In April of last year, we reported on a tie-up with the French research institute CEA Leti concerning a new photo diode that we are jointly developing. Whilst this may have seemed a slightly niche, highly technical development to report, we trumpeted the development so widely because this scouting of a new technology that will radically enhance the technical and SWaP specifications of our terminals is truly ground-breaking.

And it is only because we understand both the technological consequences of such a key lasercom terminal component and – just as tellingly – recognize its commercial implications that we sit at the head of the current strong momentum driving the aerospace connectivity market forward.

We are the only company that will be able to avail ourselves of this new diode. The result? Yet another element ensuring our ‘otherness’ and advantage over our closest competitors.

The calling card of New Space is disruption. Disruptive innovation, to give it its full title, for some time now regarded as the most influential business idea of the last 25 years, is often mistaken as merely a new product or service on the market that frightens the life out of established players within a market segment as it grabs a share of that established market.

But disruption, however, is a process not a product. It requires a business model that differs significantly from those around it being employed by legacy players. And it essentially takes hold where markets are new or emerging.

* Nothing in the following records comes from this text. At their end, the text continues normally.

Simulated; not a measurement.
{"material": "amorphous Sn₆₈In₁₆Zn₁₆ oxide", "nominal_atomic_percent": {"In": 5.8, "O": 63.77, "Sn": 24.64, "Zn": 5.8}, "how_its_cells_were_made": "The learned potential PET-MAD-S 1.6 cooled 6 melts of about 102 atoms (starting temperature 3300 to 3700 K) at 73 to 81 K/ps, with its pressure corrected to DFT's, to 45% of their starting temperature, and then to 300 K in a few ps. VASP, in r²SCAN+rVV10 without spin, then relaxed each glass's atoms and volume at 0 K. Springs kept the hot anions from pairing. So fast a quench leaves more disorder than a real glass has, and the composition may really crystallise or unmix.", "cells": 6, "density": {"method": "The volume that VASP's r²SCAN+rVV10 gave after the learned potential's quench.", "known_error": "It was 4% from the measured density (root mean square) in 45 oxide glasses and dense films.", "g_per_cm3": 6.51}, "thermal_conductivity": {"method": "Calculated by the harmonic theory of Allen and Feldman, in r²SCAN+rVV10 without spin, by our plane-wave PAW DFT code. That relaxed each cell's atoms again at its volume, to 0.003 eV/Å, and found its force constants by perturbation theory, at 500 eV and Γ. They were interpolated to 4×4×4 wavevectors, with the long-ranged forces of the Born charges. A mode's diffusivity sums its couplings to the others by the heat flux, and we gave that sum's delta function a Gaussian's standard deviation of 1 to 1.1 meV, which is four spacings of the lower half of the modes. The modes have Bose–Einstein statistics, and the structure is frozen at every temperature. Anharmonicity, the long free paths of sound waves, any electrons' heat and a film's interfaces are left out.", "known_error": "It usually reads low, and it failed its check on films. For about 55 bulk oxide glasses at room temperature, it gave a median 0.8 of the measured value, and 0.65 to 1.1 for eight in ten. About a quarter of those were measured as diffusivities, which we multiplied by our own heat capacities. For 19 oxide and nitride films the median was 0.8 too, but that range was 0.5 to 1.6, and it predicted the changes between one laboratory's films no better than assuming none. In–Zn and In–Ga–Zn oxides read 0.45 to 0.75, and no oxide of Hf or Zr could be checked. Other temperatures are nearly unchecked, and the cold values can be much lower still, as Si₃N₄'s was at 100 K.", "numerical_tests": "In tests on three to fourteen oxide cells each, other k-points, a higher cutoff or HSE06 moved the value at 300 K by under 2%. Twice the atoms moved Al₂O₃'s by 2%, and SiO₂'s by −1 ± 8%. VASP's force constants, with our own sum, agreed within 3% in two cells.", "cautions": ["Some of these results are doubtful; see the notes after them."], "at_300_k_w_per_m_k": 0.808, "its_standard_error_over_the_cells": 0.008, "by_cell_at_300_k_w_per_m_k": {"1": 0.808, "2": 0.831, "3": 0.818, "4": 0.824, "5": 0.774, "6": 0.797}, "thermal_diffusivity_at_300_k_mm2_per_s": 0.325, "by_temperature_w_per_m_k": {"100 K": 0.437, "150 K": 0.584, "200 K": 0.686, "250 K": 0.758, "300 K": 0.808, "400 K": 0.871, "500 K": 0.905, "600 K": 0.925}, "notes_on_the_results": {"cautions": ["In cell 1, the Bragg reflections are near or over our limit for a glass, so there may be some crystalline order.", "In cell 2, some interpolated modes away from Γ are imaginary, and are left out."]}}, "minimum_thermal_conductivity": {"method": "Cahill and Pohl's formula, for comparison, with the speeds of sound from Voigt's averages of VASP's r²SCAN+rVV10 elastic constants. For those a learned potential proposed how the ions follow a strain.", "known_error": "For about 75 oxides and nitrides, the value at 300 K was a median 1.0 times the measured one, and 0.7 to 1.6 for eight in ten. Such cells' Young's moduli average about a fifth under the measured ones, so the speeds are probably a tenth low.", "longitudinal_and_transverse_speeds_km_per_s": [5.18, 2.61], "at_300_k_w_per_m_k": 0.94, "at_high_temperature_w_per_m_k": 1.1}, "thermodynamics": {"method": "Our harmonic sums over the same r²SCAN+rVV10 modes of our DFT code, at constant volume.", "known_error": "They weren't checked against measurements. They leave out anharmonicity, expansion, the glass transition and the configurational entropy.", "heat_capacity_j_per_g_k": {"100 K": 0.163, "150 K": 0.242, "200 K": 0.303, "250 K": 0.349, "300 K": 0.382, "400 K": 0.424, "500 K": 0.448, "600 K": 0.462}, "vibrational_entropy_at_300_k_j_per_k_and_mole_of_atoms": 20.4, "zero_point_energy_mev_per_atom": 66.3}, "vibrations": {"method": "Our sums over the same harmonic r²SCAN+rVV10 modes and Allen–Feldman diffusivities of our DFT code, with the cells pooled. A participation ratio is 1 where all atoms share a mode's energy equally.", "known_error": "They weren't checked against measurements. In four cells of various glasses, VASP's wavenumbers agreed within about 5 cm⁻¹ (root mean square). So small a cell describes the lowest band poorly, and overstates a localised mode's participation ratio.", "columns": ["per cent of the modes", "their mean diffusivity in mm²/s", "per cent of the conductivity at 300 K", "their mean participation ratio at Γ", "per cent of the infrared intensity at Γ, by the Born charges of every cell"], "by_wavenumber_per_cm": {"0 to 50": [1.5, 0.975, 5.7, 0.16, 0.2], "50 to 100": [7.9, 0.487, 15.2, 0.26, 1.0], "100 to 150": [10.7, 0.424, 17.7, 0.31, 2.0], "150 to 200": [9.7, 0.399, 14.7, 0.38, 4.5], "200 to 250": [9.5, 0.325, 11.3, 0.41, 6.4], "250 to 300": [7.9, 0.247, 6.9, 0.38, 7.7], "300 to 350": [6.4, 0.204, 4.3, 0.32, 8.2], "350 to 400": [5.6, 0.205, 3.5, 0.25, 9.8], "400 to 450": [6.0, 0.24, 4.1, 0.25, 13.5], "450 to 500": [6.4, 0.263, 4.5, 0.27, 11.9], "500 to 550": [6.1, 0.258, 3.8, 0.26, 12.0], "550 to 600": [5.4, 0.251, 3.0, 0.25, 7.8], "600 to 650": [5.3, 0.236, 2.5, 0.23, 5.5], "650 to 700": [5.1, 0.186, 1.7, 0.2, 5.0], "700 to 750": [4.4, 0.122, 0.9, 0.13, 3.1], "750 to 800": [1.7, 0.039, 0.1, 0.05, 1.1], "800 to 850": [0.4, 0.009, 0.0, 0.02, 0.4]}}, "dielectric_response": {"method": "Perturbation theory in r²SCAN+rVV10 by our DFT code, on a shifted 2×2×2 mesh, with the ions' part from the harmonic modes at Γ. One soft mode can dominate that part in a cell, so these are medians over every cell.", "known_error": "These weren't themselves checked against measurements. In 356 oxide cells both constants were a median 2% above those of a method in VASP, whose static constant erred by about 25% against measured oxides. That one was 1.6 to 1.8 times too high for five of nine films with much La or Zr, and only 0.4 to 0.6 of the four highest measured constants, those of Nb₂O₅, SrTa₂O₆, LaLuO₃ and a bismuth borate.", "electronic_dielectric_constant": 4.31, "static_dielectric_constant": 14.7, "mean_born_charges_e": {"In": 3.35, "O": -2.09, "Sn": 4.08, "Zn": 2.22}}, "run_times": ["r²SCAN+rVV10 relaxation, perturbation theory with a field and Allen–Feldman sums in our DFT code, 6 runs (100 to 102 atoms): 606 to 884 s each on 16 vCPUs (AMD EPYC)."]}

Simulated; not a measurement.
{"formula": "ZnGa2S4", "space_group": "I-4", "property": "cell", "units": {"volume": "Å³ per atom", "a": "Å", "c": "Å"}, "notes": ["A calculated cell leaves out zero-point and thermal expansion, unless its method names them.", "The starting structure is a calculated one from the Materials Project, with 7 atoms in the primitive cell.", "A method without structure_from relaxed the crystal itself. Its time sums all of its runs on this crystal, with any search of magnetic orders. A method with structure_from starts from that ground state, whose runs its time leaves out, and so does one with relaxed_again_from, which then relaxes the crystal by its own method. Runs on elements and free atoms, which many crystals share, are mostly left out too. Machines differ, so like runs' times can differ severalfold. K-points are counted before symmetry."], "calculated": {"the local density approximation": [{"method": "LDA", "program": "our DFT code", "values": {"volume": 19.67, "a": 5.189, "c": 10.225}, "vCPU_hours": 0.028, "longest_run": "Our DFT code, LDA single point with band energies (7 atoms, 75 k-points, bands at 80 k-points): 7 s on 4 vCPUs (AMD EPYC)"}], "GGAs": [{"method": "AM05", "program": "VASP 6.6.1", "values": {"volume": 20.8, "a": 5.296, "c": 10.382}}, {"method": "BLYP", "program": "our DFT code", "values": {"volume": 23.05, "a": 5.489, "c": 10.709}, "vCPU_hours": 0.031, "longest_run": "Our DFT code, BLYP single point with band energies (7 atoms, 75 k-points, bands at 80 k-points): 8 s on 4 vCPUs (AMD EPYC)"}, {"method": "PBE", "program": "VASP 6.6.1", "values": {"volume": 21.64, "a": 5.369, "c": 10.511}}, {"method": "PBE", "program": "our DFT code", "values": {"volume": 21.64, "a": 5.371, "c": 10.505}, "vCPU_hours": 0.033, "longest_run": "Our DFT code, PBE single point with band energies (7 atoms, 75 k-points, bands at 80 k-points): 8 s on 4 vCPUs (AMD EPYC)"}, {"method": "PBEsol", "program": "our DFT code", "values": {"volume": 20.41, "a": 5.258, "c": 10.336}, "vCPU_hours": 0.027, "longest_run": "Our DFT code, PBEsol single point with band energies (7 atoms, 75 k-points, bands at 80 k-points): 7 s on 4 vCPUs (AMD EPYC)"}, {"method": "PBEsol", "program": "VASP 6.6.1", "values": {"volume": 20.43, "a": 5.261, "c": 10.334}}, {"method": "revPBE", "program": "our DFT code", "values": {"volume": 22.42, "a": 5.441, "c": 10.605}, "vCPU_hours": 0.029, "longest_run": "Our DFT code, revPBE single point with band energies (7 atoms, 75 k-points, bands at 80 k-points): 7 s on 4 vCPUs (AMD EPYC)"}, {"method": "RPBE", "program": "our DFT code", "values": {"volume": 22.71, "a": 5.466, "c": 10.641}, "vCPU_hours": 0.03, "longest_run": "Our DFT code, RPBE single point with band energies (7 atoms, 75 k-points, bands at 80 k-points): 8 s on 4 vCPUs (AMD EPYC)"}], "GGAs with dispersion forces": [{"method": "BEEF-vdW", "program": "VASP 6.6.1", "values": {"volume": 21.9, "a": 5.393, "c": 10.542}}, {"method": "optB86b-vdW", "program": "VASP 6.6.1", "values": {"volume": 20.81, "a": 5.293, "c": 10.401}}, {"method": "optB88-vdW", "program": "VASP 6.6.1", "values": {"volume": 21.17, "a": 5.324, "c": 10.457}}, {"method": "PBE+D3", "program": "our DFT code", "values": {"volume": 20.54, "a": 5.268, "c": 10.362}, "vCPU_hours": 0.031, "longest_run": "Our DFT code, PBE+D3 single point with band energies (7 atoms, 75 k-points, bands at 80 k-points): 7 s on 4 vCPUs (AMD EPYC)"}, {"method": "rev-vdW-DF2", "program": "VASP 6.6.1", "values": {"volume": 20.89, "a": 5.299, "c": 10.413}}, {"method": "revPBE+D3", "program": "our DFT code", "values": {"volume": 20.11, "a": 5.228, "c": 10.298}, "vCPU_hours": 0.029, "longest_run": "Our DFT code, revPBE+D3 single point with band energies (7 atoms, 75 k-points, bands at 80 k-points): 7 s on 4 vCPUs (AMD EPYC)"}, {"method": "rVV10", "program": "VASP 6.6.1", "values": {"volume": 21.4, "a": 5.342, "c": 10.497}}, {"method": "vdW-DF-cx", "program": "VASP 6.6.1", "values": {"volume": 20.49, "a": 5.264, "c": 10.352}}, {"method": "vdW-DF2", "program": "VASP 6.6.1", "values": {"volume": 22.98, "a": 5.477, "c": 10.728}}, {"method": "vdW-DF3-opt2", "program": "VASP 6.6.1", "values": {"volume": 20.73, "a": 5.284, "c": 10.392}}], "meta-GGAs": [{"method": "LAK", "program": "VASP 6.6.1", "values": {"volume": 21.74, "a": 5.38, "c": 10.518}}, {"method": "MS2", "program": "VASP 6.6.1", "values": {"volume": 20.94, "a": 5.309, "c": 10.401}}, {"method": "OFR2", "program": "VASP 6.6.1", "values": {"volume": 20.49, "a": 5.268, "c": 10.34}}, {"method": "revTPSS", "program": "VASP 6.6.1", "values": {"volume": 21.01, "a": 5.316, "c": 10.406}}, {"method": "r²SCAN", "program": "our DFT code", "values": {"volume": 20.95, "a": 5.311, "c": 10.399}, "vCPU_hours": 0.058, "longest_run": "Our DFT code, r²SCAN single point with band energies (7 atoms, 75 k-points, bands at 80 k-points): 12 s on 4 vCPUs (AMD EPYC)"}, {"method": "r²SCAN", "program": "VASP 6.6.1", "values": {"volume": 20.96, "a": 5.312, "c": 10.397}}, {"method": "r²SCAN", "program": "ABINIT 10.8.3", "values": {"volume": 20.96, "a": 5.313, "c": 10.394}}, {"method": "r²SCAN+D3", "program": "our DFT code", "values": {"volume": 20.53, "a": 5.275, "c": 10.331}, "vCPU_hours": 0.036, "longest_run": "Our DFT code, r²SCAN+D3 single point with band energies (7 atoms, 75 k-points, bands at 80 k-points): 10 s on 4 vCPUs (AMD EPYC)"}, {"method": "r²SCAN+D4", "program": "our DFT code", "values": {"volume": 20.6, "a": 5.281, "c": 10.339}, "vCPU_hours": 0.033, "longest_run": "Our DFT code, r²SCAN+D4 single point with band energies (7 atoms, 75 k-points, bands at 80 k-points): 9 s on 4 vCPUs (AMD EPYC)"}, {"method": "r²SCAN+rVV10", "program": "our DFT code", "values": {"volume": 20.57, "a": 5.276, "c": 10.345}, "vCPU_hours": 0.087, "longest_run": "Our DFT code, r²SCAN+rVV10 relaxation (7 atoms, 75 k-points, 5 steps): 28 s on 4 vCPUs (Intel Xeon)"}, {"method": "r²SCAN-L", "program": "VASP 6.6.1", "values": {"volume": 20.97, "a": 5.313, "c": 10.402}}, {"method": "SCAN", "program": "VASP 6.6.1", "values": {"volume": 20.8, "a": 5.299, "c": 10.372}}], "hybrid functionals": [{"method": "B3LYP", "program": "our DFT code", "values": {"volume": 22.32, "a": 5.431, "c": 10.593}, "vCPU_hours": 0.28, "longest_run": "Our DFT code, B3LYP single point with band energies (7 atoms, 75 k-points, bands at 3 k-points): 25 s on 16 vCPUs (AMD EPYC)"}, {"method": "HSE06", "program": "our DFT code", "values": {"volume": 21.27, "a": 5.348, "c": 10.415}, "vCPU_hours": 0.35, "longest_run": "Our DFT code, HSE06 relaxation (7 atoms, 32 k-points, 5 steps): 43 s on 16 vCPUs (AMD EPYC)"}, {"method": "HSE06", "program": "VASP 6.6.1", "values": {"volume": 21.27, "a": 5.343, "c": 10.428}}, {"method": "HSE06+D3", "program": "our DFT code", "values": {"volume": 20.18, "a": 5.246, "c": 10.263}, "vCPU_hours": 0.23, "longest_run": "Our DFT code, r²SCAN+rVV10 relaxation (7 atoms, 75 k-points, 5 steps): 28 s on 4 vCPUs (Intel Xeon)"}, {"method": "HSEsol", "program": "our DFT code", "values": {"volume": 20.44, "a": 5.27, "c": 10.302}, "vCPU_hours": 0.96, "longest_run": "Our DFT code, HSEsol relaxation (7 atoms, 32 k-points, 4 steps): 3.1 min on 16 vCPUs (Intel Xeon)"}, {"method": "PBE0", "program": "our DFT code", "values": {"volume": 21.2, "a": 5.341, "c": 10.405}, "vCPU_hours": 0.49, "longest_run": "Our DFT code, PBE0 single point with band energies (7 atoms, 75 k-points, bands at 2 k-points): 70 s on 16 vCPUs (Intel Xeon)"}, {"method": "r²SCAN0", "program": "our DFT code", "values": {"volume": 20.87, "a": 5.311, "c": 10.356}, "vCPU_hours": 0.36, "longest_run": "Our DFT code, r²SCAN0 relaxation (7 atoms, 32 k-points, 4 steps): 43 s on 16 vCPUs (Intel Xeon)"}, {"method": "r²SCANh", "program": "our DFT code", "values": {"volume": 20.92, "a": 5.311, "c": 10.385}, "vCPU_hours": 0.27, "longest_run": "Our DFT code, r²SCANh single point with band energies (7 atoms, 75 k-points, bands at 3 k-points): 32 s on 16 vCPUs (AMD EPYC)"}]}}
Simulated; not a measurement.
{"formula": "Rh4Pt3Sn", "space_group": "C2/m", "property": "relaxed structure and formation energy", "method": {"name": "r²SCAN", "program": "dft", "known_error": "On alloys and other crystals with few anions or none in our tests, it missed measured formation enthalpies by 0.05 eV per atom and volumes by 1.5% on average. Its competing phases and elements may have used any of our builds. Put on one zero, their energies agreed within 0.13 meV per atom in nine of ten, but about one magnetic run in fifty ended in another state."}, "notes": ["A learned potential took the relaxation's first steps, and DFT finished it. No distortion of lower symmetry was looked for, except any that an order of spins or orbitals brings, so the crystal may be unstable against one.", "The values with spin–orbit coupling rest on a further run, with no atom moved. All the others leave it out.", "The hull is built from a list of measured and predicted phases of these elements, in the same method. Most of those were relaxed by a learned potential and then loosely by DFT, which in a few left the potential's cell as it was.", "In our tests the cohesive energies of 22 transition metals missed by 0.4 eV per atom on average, and a compound carries its elements' errors in proportion.", "The states at the Fermi level are averaged over about 0.1 eV.", "A label such as Rh1 counts that element's sites, in the structure's order.", "The formation energy is relative to fcc Rh, fcc Pt and grey Sn.", "Our list of phases has no other structure of this formula, so none was compared.", "r²SCAN puts grey tin, the reference for Sn, about 0.1 eV per atom too far below white tin, the metal (against the real difference in Mehl et al., arXiv:2010.07168). So a metal's formation energy can be about 0.1 eV too high for each Sn atom, as our fit to measured intermetallics also finds, with a wide scatter. That changes its energy above the hull only where elemental Sn is a competing phase."], "caution": "Some of these results are doubtful; see the notes after them.", "structure": {"cell": {"a": 8.666, "b": 3.947, "c": 7.884, "beta": 117.18}, "sites": [["Rh", "4i", 0.2489, 0, 0.3721], ["Rh", "4i", 0.2502, 0, 0.876], ["Pt", "2a", 0, 0, 0], ["Pt", "4i", 0.4999, 0, 0.7542], ["Sn", "2c", 0, 0, 0.5]], "relaxed_in": "r²SCAN", "before_relaxation": {"source": "a calculated one from the Alexandria database", "space_group": "C2/m", "cell": {"a": 8.732, "b": 3.99, "c": 7.963, "beta": 117.19}, "sites": [["Rh", "4i", 0.2494, 0, 0.3719], ["Rh", "4i", 0.2497, 0, 0.8761], ["Pt", "2a", 0, 0, 0], ["Pt", "4i", 0.4994, 0, 0.7548], ["Sn", "2c", 0, 0, 0.5]]}}, "values": {"formation_energy_eV_per_atom": -0.135, "energy_above_hull_meV_per_atom": 69, "cohesive_energy_eV_per_atom": 5.39, "band_gap_eV": 0.0, "states_at_fermi_level_per_eV_per_atom": 1.44, "unenhanced_sommerfeld_coefficient_mJ_per_K2_per_mol_of_atoms": 3.4, "density_g_per_cm3": 15.44, "volume_Å3_per_atom": 15.0, "magnetic_order": "none", "formation_energy_with_spin_orbit_eV_per_atom": -0.142, "band_gap_with_spin_orbit_eV": 0.0, "states_at_fermi_level_with_spin_orbit_per_eV_per_atom": 1.26, "dimensions_of_bonding": 3, "is_polar": false, "nearest_neighbours_Å": {"Rh–Pt": 2.72, "Rh–Sn": 2.76}, "neighbours": {"Rh1": "5 Pt at 2.73 to 2.80 Å, 3 Sn (2 at 2.76 and 1 at 2.77 Å) and 4 Rh (2 at 2.78 and 2 at 2.82 Å) [cuboctahedron]", "Rh2": "7 Pt (1 at 2.72, 1 at 2.74 and 5 at 2.76 Å), 1 Sn at 2.76 Å and 4 Rh at 2.78 Å [cuboctahedron]", "Pt1": "8 Rh (2 at 2.73 and 6 at 2.76 Å) and 4 Pt at 2.77 Å [cuboctahedron]", "Pt2": "8 Rh at 2.72 to 2.80 Å, 2 Pt at 2.77 Å and 2 Sn at 2.81 Å [cuboctahedron]", "Sn": "8 Rh (6 at 2.76 and 2 at 2.77 Å) and 4 Pt at 2.81 Å [cuboctahedron]"}, "shortest_distances_of_other_pairs_Å": {"Sn–Sn": 3.95}, "lowest_mixture_of_other_formulas": [{"formula": "Rh3Pt", "space_group": "I4/mmm", "share_of_atoms": 0.5, "formation_energy_eV_per_atom": -0.023, "structure_is_from": "the Materials Project"}, {"formula": "Pt2RhSn", "space_group": "P4/mmm", "share_of_atoms": 0.5, "formation_energy_eV_per_atom": -0.384, "structure_is_from": "OQMD"}], "energy_above_that_mixture_meV_per_atom": 69}, "notes_on_the_results": {"notes": ["No lower state came from starting with parallel or opposed spins. The first, coarse run had moments, which died in the relaxation.", "Spin–orbit coupling's change in the states at the Fermi level is so large that it may come from a sharp peak in the density of states, and is then unreliable."]}, "run_times": {"relaxation_and_ground_state": ["The learned potential PET-MAD, first guess at the structure, which DFT may not use (8 atoms): 10 s on 4 vCPUs (AMD EPYC).", "r²SCAN single point, 18 runs (8 atoms): from 7 s (300 k-points, light settings) to 67 s (288 k-points, spin-polarised, light settings) on 4 vCPUs, summing to 12 min.", "r²SCAN single point, 3 runs: from 10 s (16 atoms, 144 k-points, spin-polarised, light settings) to 14 s (16 atoms, 150 k-points, spin-polarised, light settings) on 16 vCPUs, summing to 38 s.", "r²SCAN relaxation, 2 runs (8 atoms, 375 k-points, spin-polarised, 5 steps): 13 to 15 s each on 16 vCPUs (AMD EPYC).", "r²SCAN single point with band energies (8 atoms, 400 k-points, bands at 546 k-points): 10 s on 16 vCPUs (AMD EPYC).", "r²SCAN single point with density of states (8 atoms, 192 k-points, 1,536-point k-mesh for the density of states): 20 s on 16 vCPUs (Intel Xeon).", "r²SCAN+SOC single point with density of states (8 atoms, 192 k-points, 1,536-point k-mesh for the density of states): 28 s on 16 vCPUs (AMD EPYC).", "Together these used 82 vCPU-minutes."]}}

On all these three key fronts, Mynaric can announce itself as a true disruptor in the aerospace networks market. It is this very deliberate approach to the market for laser communication products that underlies Mynaric’s exceptionalism.

Currently, Mynaric is the only supplier globally with a full product portfolio supporting laser communication applications on the ground, in the air and in space. This has not happened by accident: it has happened because we have worked towards meeting another key element of disruption: timing.

Often over the last 10 years – as we have moved from a startup of just two former laser communication scientists branching out from the German Aerospace Center to a business with a physical presence in three continents and nearly 100 employees – we have had to counter naysayers, doubters and the incredulous.

These doubts about the future of the market and this inability to scan the horizon with enough 20-20 vision to identify the patterns in global connectivity that have brought us to where we are today – with half the world still without connectivity and rural and remote areas still struggling for broadband speed connections – has damaged and slowed our competitors.

But we have harnessed and used our foresight to develop a product range that has been timed to perfection to synthesize with the needs of the new market we knew a decade ago was coming.

What Mynaric now has to do is capitalize on its strong position and fulfill its stated ambition of becoming the world’s leading supplier of laser communication products for the aerospace network connectivity market.

No easy task but one that we are better equipped than anybody else to achieve.